▸ Problem to solve: Write out the stretch of lines below that begins at the line with "Ca4PtAu [No. 123], (101)" and ends at the line with "MgPtCu4 [No. 216], In", including both, exactly as given and nothing more.

▸ Dataset content:
· · · · ·

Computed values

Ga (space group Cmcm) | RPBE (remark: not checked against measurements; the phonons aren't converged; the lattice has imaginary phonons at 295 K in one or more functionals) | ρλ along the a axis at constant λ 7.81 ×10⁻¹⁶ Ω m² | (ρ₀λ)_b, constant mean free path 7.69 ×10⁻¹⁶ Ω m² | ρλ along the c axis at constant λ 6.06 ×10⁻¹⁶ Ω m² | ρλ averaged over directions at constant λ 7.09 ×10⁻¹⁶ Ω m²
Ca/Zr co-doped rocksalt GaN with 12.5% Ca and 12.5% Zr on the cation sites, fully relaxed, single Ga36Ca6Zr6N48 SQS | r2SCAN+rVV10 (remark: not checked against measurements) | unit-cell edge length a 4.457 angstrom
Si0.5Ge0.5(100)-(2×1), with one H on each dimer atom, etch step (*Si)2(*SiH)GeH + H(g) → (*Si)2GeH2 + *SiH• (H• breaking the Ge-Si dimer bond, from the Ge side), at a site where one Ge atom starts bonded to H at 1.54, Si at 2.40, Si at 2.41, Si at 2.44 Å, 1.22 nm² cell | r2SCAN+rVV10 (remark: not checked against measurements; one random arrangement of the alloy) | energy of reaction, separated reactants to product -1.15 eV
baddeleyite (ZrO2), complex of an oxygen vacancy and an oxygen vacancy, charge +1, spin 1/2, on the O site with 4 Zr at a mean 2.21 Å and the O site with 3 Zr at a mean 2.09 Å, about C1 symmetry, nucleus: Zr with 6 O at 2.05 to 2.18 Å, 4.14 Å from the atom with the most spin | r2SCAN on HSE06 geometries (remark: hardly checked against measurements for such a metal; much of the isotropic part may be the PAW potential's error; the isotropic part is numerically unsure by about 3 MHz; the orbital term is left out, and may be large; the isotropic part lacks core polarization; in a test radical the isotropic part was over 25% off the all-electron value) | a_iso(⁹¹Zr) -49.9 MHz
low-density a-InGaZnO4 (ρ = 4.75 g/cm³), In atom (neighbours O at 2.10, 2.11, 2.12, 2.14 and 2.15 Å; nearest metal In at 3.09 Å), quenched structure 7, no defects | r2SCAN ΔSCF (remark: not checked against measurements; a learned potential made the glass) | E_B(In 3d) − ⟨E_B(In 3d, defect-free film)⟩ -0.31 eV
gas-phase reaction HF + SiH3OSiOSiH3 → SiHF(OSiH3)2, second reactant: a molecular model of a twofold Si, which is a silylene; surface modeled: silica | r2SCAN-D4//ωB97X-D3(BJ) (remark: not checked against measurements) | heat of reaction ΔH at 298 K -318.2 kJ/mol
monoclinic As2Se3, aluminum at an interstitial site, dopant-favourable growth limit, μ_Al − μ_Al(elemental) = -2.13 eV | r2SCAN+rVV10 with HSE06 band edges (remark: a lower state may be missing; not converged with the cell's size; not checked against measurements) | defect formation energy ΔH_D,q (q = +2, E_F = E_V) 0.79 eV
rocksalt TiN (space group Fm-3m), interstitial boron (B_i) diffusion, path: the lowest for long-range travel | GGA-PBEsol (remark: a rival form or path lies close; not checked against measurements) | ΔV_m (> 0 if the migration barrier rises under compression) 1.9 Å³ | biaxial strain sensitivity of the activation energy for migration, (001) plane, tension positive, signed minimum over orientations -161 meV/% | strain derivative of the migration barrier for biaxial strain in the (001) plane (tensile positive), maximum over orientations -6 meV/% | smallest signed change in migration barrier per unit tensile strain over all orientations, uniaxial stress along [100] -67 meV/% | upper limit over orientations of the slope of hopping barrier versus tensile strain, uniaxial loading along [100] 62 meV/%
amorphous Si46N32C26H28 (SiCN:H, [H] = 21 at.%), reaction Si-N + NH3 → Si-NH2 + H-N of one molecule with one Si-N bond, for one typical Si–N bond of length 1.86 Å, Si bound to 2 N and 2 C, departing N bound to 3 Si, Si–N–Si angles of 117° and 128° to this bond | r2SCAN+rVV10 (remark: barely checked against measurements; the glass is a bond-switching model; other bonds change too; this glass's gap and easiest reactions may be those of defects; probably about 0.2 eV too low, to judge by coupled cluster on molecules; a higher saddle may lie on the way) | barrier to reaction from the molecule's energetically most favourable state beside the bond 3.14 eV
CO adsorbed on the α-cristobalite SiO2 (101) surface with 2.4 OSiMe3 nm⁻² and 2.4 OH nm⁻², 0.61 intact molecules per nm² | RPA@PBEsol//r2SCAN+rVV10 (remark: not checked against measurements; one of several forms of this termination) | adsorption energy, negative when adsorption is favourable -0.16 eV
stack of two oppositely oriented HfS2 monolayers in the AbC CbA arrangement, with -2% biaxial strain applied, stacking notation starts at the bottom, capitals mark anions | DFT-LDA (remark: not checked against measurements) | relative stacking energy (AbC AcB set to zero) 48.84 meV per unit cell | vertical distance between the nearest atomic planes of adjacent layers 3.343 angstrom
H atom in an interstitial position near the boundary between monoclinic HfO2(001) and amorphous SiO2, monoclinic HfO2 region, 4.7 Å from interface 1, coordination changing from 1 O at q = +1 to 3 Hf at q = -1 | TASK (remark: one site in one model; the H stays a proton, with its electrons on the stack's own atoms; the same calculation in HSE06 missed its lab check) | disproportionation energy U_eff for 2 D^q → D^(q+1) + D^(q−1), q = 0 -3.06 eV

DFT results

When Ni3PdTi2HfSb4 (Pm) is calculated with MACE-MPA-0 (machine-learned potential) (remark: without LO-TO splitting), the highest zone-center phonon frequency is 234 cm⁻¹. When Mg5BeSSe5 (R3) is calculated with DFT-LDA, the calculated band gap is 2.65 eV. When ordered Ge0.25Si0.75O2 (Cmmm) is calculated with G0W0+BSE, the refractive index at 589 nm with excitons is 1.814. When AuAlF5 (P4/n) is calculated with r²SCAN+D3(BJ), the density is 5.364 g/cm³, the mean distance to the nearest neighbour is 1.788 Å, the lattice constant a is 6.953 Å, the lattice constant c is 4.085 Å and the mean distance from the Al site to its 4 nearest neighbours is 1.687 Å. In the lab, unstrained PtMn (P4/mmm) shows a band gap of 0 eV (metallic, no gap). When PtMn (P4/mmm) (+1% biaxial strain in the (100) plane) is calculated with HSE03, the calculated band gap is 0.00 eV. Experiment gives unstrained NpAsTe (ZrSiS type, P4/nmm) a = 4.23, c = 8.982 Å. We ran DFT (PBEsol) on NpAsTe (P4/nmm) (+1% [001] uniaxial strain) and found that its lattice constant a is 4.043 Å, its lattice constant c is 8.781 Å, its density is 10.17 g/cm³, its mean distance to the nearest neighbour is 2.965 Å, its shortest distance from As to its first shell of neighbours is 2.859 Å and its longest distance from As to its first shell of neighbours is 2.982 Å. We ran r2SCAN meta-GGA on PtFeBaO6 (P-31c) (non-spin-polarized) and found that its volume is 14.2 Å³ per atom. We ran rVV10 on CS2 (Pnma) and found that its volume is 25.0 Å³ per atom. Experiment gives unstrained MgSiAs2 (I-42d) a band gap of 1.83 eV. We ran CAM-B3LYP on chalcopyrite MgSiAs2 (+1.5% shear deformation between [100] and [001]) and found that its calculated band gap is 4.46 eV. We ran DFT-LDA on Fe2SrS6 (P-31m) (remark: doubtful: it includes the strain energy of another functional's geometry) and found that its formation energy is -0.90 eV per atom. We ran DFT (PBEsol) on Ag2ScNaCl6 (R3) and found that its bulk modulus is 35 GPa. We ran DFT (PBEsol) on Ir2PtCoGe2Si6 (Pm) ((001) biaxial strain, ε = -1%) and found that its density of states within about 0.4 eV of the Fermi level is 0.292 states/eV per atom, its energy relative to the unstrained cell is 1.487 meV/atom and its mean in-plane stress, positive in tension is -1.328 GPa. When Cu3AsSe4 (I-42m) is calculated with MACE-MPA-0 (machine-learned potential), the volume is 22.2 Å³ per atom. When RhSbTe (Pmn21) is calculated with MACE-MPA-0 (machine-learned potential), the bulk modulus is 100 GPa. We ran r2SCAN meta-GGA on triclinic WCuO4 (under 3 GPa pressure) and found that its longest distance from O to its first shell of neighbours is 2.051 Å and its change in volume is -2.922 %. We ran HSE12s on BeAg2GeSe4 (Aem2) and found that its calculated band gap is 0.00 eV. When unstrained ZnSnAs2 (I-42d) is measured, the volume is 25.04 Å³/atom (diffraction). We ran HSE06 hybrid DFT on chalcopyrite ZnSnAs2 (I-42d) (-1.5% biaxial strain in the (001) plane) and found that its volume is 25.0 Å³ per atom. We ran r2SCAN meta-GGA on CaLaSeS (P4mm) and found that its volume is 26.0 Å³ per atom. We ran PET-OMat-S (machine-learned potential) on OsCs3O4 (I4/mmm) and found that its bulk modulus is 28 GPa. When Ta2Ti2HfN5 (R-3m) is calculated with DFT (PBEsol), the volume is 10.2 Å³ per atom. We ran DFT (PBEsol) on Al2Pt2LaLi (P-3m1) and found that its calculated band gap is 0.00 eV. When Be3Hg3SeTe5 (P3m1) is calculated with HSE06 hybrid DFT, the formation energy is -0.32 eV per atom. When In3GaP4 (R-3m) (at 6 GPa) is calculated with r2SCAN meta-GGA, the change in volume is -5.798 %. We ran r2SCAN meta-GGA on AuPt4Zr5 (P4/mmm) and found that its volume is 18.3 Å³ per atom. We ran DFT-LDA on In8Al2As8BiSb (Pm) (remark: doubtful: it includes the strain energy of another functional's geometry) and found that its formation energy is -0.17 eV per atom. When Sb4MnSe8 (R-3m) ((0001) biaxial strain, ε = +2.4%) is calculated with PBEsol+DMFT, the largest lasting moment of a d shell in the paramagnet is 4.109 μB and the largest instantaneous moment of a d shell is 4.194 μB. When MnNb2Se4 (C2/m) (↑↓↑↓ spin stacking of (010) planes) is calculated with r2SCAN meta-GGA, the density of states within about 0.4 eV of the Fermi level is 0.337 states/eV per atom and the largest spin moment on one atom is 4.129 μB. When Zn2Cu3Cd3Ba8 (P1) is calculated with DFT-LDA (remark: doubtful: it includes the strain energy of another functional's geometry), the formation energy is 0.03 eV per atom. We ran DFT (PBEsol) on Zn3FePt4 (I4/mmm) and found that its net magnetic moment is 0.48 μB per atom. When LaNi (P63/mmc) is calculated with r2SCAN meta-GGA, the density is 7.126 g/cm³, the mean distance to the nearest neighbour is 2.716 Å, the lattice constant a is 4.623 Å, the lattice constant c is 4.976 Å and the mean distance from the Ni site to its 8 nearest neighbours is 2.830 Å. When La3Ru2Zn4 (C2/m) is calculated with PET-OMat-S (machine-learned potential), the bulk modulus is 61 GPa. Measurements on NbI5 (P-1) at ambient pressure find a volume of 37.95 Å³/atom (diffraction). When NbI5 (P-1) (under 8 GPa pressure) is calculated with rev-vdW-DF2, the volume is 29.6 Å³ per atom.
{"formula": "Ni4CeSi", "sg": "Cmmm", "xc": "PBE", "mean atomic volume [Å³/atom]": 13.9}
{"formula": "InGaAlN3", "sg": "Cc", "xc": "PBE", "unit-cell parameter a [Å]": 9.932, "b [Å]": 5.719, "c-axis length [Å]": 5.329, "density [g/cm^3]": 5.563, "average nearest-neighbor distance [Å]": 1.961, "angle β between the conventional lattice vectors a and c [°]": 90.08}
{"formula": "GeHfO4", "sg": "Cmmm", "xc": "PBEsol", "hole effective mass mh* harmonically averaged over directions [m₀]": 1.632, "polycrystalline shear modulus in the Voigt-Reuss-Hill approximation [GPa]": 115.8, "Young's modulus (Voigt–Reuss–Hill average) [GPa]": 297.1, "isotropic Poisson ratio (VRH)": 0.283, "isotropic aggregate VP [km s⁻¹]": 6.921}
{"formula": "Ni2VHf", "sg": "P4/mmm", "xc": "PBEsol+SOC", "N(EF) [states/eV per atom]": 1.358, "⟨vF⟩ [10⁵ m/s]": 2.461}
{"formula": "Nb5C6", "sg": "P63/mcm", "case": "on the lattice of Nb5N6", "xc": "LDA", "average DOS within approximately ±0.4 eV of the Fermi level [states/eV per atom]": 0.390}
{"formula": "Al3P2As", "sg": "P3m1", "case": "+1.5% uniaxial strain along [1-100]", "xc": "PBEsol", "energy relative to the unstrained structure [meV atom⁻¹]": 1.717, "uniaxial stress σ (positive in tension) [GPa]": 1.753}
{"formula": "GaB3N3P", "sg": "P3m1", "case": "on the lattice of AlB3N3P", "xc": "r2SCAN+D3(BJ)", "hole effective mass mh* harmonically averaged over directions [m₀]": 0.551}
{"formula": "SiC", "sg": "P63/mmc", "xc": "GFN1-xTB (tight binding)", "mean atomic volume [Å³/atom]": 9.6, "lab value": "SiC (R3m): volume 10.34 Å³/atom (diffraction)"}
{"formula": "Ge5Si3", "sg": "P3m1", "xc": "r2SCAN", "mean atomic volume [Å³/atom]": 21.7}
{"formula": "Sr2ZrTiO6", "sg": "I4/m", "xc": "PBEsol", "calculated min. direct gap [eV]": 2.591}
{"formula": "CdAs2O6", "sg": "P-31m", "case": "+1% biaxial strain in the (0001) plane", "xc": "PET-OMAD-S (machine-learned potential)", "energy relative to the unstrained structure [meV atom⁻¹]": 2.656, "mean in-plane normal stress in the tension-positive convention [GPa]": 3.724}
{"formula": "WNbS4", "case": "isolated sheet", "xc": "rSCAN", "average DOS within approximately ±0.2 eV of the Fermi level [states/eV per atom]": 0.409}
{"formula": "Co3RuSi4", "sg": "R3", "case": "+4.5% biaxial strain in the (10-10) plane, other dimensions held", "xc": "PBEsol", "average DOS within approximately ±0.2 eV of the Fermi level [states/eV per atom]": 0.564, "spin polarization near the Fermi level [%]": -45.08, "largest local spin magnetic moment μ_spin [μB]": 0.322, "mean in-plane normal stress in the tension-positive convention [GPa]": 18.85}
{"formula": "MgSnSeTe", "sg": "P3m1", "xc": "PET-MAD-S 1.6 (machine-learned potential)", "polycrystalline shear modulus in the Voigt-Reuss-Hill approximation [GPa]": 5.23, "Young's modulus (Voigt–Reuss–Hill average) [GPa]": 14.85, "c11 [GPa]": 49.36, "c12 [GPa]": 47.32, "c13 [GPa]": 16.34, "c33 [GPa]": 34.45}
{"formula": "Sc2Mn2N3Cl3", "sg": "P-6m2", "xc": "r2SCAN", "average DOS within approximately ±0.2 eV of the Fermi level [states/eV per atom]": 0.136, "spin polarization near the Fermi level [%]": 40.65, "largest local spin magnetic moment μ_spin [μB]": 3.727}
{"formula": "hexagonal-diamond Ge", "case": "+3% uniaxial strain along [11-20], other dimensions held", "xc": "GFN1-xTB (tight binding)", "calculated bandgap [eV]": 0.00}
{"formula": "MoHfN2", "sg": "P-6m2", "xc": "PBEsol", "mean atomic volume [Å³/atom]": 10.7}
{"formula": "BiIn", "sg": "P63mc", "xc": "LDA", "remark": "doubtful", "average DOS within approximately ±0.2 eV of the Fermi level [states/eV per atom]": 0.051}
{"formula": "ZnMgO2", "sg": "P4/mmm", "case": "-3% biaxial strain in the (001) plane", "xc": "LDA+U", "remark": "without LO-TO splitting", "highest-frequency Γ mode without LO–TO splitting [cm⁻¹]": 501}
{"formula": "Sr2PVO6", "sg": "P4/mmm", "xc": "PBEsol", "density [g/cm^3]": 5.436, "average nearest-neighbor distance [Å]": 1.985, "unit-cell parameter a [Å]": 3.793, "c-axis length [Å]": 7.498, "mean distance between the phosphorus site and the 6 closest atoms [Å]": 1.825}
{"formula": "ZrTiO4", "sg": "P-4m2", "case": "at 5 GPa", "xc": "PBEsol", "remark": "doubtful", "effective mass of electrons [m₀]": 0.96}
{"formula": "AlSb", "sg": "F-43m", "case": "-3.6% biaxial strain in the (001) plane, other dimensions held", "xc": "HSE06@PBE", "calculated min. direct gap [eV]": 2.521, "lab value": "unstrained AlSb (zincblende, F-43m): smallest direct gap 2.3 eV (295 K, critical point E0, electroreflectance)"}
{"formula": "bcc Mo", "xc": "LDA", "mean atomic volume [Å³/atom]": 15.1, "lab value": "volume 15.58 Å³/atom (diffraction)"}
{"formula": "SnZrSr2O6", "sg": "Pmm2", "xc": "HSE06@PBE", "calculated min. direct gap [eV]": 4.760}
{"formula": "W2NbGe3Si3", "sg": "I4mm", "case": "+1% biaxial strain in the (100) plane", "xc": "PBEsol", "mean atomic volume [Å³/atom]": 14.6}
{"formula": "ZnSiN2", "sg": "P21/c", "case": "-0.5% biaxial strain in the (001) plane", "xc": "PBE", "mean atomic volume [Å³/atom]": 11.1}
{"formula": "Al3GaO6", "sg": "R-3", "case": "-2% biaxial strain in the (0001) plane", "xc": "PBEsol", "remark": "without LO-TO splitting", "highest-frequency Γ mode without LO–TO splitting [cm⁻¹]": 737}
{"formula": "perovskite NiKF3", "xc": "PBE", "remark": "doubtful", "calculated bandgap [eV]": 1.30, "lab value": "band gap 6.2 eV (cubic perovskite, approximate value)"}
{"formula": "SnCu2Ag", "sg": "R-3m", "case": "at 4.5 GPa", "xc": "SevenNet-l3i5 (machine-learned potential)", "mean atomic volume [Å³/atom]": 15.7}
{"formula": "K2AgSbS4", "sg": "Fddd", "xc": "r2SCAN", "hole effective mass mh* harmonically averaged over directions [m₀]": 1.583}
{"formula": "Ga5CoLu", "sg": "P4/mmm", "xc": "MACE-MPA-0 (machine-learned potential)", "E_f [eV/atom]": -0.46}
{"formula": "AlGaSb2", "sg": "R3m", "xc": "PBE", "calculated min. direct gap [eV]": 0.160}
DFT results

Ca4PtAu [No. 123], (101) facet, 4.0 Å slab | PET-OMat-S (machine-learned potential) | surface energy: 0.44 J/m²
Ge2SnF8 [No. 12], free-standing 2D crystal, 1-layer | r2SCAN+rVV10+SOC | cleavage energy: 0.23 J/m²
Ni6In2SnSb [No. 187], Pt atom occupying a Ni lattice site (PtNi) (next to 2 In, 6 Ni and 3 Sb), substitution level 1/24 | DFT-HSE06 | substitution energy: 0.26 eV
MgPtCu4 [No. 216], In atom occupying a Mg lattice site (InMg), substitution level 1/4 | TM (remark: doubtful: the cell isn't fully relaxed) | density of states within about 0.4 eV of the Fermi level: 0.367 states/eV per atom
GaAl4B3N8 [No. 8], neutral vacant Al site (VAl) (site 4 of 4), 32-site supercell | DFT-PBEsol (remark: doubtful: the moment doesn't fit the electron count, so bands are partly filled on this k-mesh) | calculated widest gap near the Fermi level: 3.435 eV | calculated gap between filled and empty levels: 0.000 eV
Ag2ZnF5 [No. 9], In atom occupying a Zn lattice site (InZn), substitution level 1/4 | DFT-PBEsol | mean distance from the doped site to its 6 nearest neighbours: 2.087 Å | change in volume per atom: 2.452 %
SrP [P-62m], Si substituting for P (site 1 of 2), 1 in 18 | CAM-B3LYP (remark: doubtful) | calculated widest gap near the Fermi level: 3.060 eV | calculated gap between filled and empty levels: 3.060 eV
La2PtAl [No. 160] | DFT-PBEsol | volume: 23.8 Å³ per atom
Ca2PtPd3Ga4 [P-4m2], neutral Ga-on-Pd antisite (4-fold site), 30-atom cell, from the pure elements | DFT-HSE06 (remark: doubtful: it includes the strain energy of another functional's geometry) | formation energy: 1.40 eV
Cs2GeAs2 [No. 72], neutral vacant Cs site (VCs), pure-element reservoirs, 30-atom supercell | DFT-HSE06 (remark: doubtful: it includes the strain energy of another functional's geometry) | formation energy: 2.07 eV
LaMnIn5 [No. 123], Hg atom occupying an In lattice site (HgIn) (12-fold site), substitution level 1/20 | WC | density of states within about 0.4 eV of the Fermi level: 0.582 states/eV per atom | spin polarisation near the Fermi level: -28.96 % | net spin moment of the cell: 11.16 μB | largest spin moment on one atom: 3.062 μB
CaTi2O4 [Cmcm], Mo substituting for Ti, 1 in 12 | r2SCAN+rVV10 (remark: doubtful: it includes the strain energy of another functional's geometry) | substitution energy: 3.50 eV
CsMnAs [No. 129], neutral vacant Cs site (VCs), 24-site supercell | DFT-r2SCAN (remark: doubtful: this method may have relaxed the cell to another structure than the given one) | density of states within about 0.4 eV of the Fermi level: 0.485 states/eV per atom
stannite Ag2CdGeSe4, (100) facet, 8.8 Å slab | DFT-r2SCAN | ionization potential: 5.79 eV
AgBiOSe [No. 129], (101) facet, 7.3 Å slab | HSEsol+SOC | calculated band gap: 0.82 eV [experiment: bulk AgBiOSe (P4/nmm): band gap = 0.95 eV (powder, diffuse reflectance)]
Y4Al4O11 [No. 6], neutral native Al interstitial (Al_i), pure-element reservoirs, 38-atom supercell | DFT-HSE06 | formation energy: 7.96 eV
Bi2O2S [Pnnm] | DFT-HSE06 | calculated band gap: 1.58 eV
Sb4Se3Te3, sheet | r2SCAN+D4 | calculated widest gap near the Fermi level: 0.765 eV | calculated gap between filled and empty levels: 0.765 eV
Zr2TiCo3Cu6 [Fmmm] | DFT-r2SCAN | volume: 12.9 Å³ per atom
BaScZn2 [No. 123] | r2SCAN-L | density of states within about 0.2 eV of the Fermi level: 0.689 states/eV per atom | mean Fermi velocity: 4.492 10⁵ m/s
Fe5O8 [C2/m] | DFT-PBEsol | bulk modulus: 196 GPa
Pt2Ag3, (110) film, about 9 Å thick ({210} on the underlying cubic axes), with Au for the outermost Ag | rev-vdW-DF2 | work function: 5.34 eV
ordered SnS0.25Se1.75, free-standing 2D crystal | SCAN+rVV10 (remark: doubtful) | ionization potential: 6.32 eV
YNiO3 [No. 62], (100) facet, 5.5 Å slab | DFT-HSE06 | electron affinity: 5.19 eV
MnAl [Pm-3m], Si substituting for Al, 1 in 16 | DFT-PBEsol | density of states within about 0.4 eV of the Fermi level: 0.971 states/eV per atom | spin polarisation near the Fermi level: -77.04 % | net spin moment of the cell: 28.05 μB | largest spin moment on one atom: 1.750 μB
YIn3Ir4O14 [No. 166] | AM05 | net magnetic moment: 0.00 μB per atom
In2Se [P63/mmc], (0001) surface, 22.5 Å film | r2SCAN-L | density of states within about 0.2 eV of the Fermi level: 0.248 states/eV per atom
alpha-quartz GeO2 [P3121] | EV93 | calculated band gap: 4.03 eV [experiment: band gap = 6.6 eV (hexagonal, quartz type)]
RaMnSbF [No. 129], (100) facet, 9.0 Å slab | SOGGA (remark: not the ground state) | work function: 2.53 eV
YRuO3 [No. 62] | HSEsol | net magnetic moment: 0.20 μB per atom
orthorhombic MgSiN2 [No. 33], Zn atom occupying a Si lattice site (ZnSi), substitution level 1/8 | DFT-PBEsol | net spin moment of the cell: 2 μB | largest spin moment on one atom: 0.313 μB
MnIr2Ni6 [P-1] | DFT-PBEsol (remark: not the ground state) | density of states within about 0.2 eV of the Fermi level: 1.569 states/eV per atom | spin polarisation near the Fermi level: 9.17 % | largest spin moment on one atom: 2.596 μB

· · · · ·

▸ Answer box:
Ca4PtAu [No. 123], (101) facet, 4.0 Å slab | PET-OMat-S (machine-learned potential) | surface energy: 0.44 J/m²
Ge2SnF8 [No. 12], free-standing 2D crystal, 1-layer | r2SCAN+rVV10+SOC | cleavage energy: 0.23 J/m²
Ni6In2SnSb [No. 187], Pt atom occupying a Ni lattice site (PtNi) (next to 2 In, 6 Ni and 3 Sb), substitution level 1/24 | DFT-HSE06 | substitution energy: 0.26 eV
MgPtCu4 [No. 216], In atom occupying a Mg lattice site (InMg), substitution level 1/4 | TM (remark: doubtful: the cell isn't fully relaxed) | density of states within about 0.4 eV of the Fermi level: 0.367 states/eV per atom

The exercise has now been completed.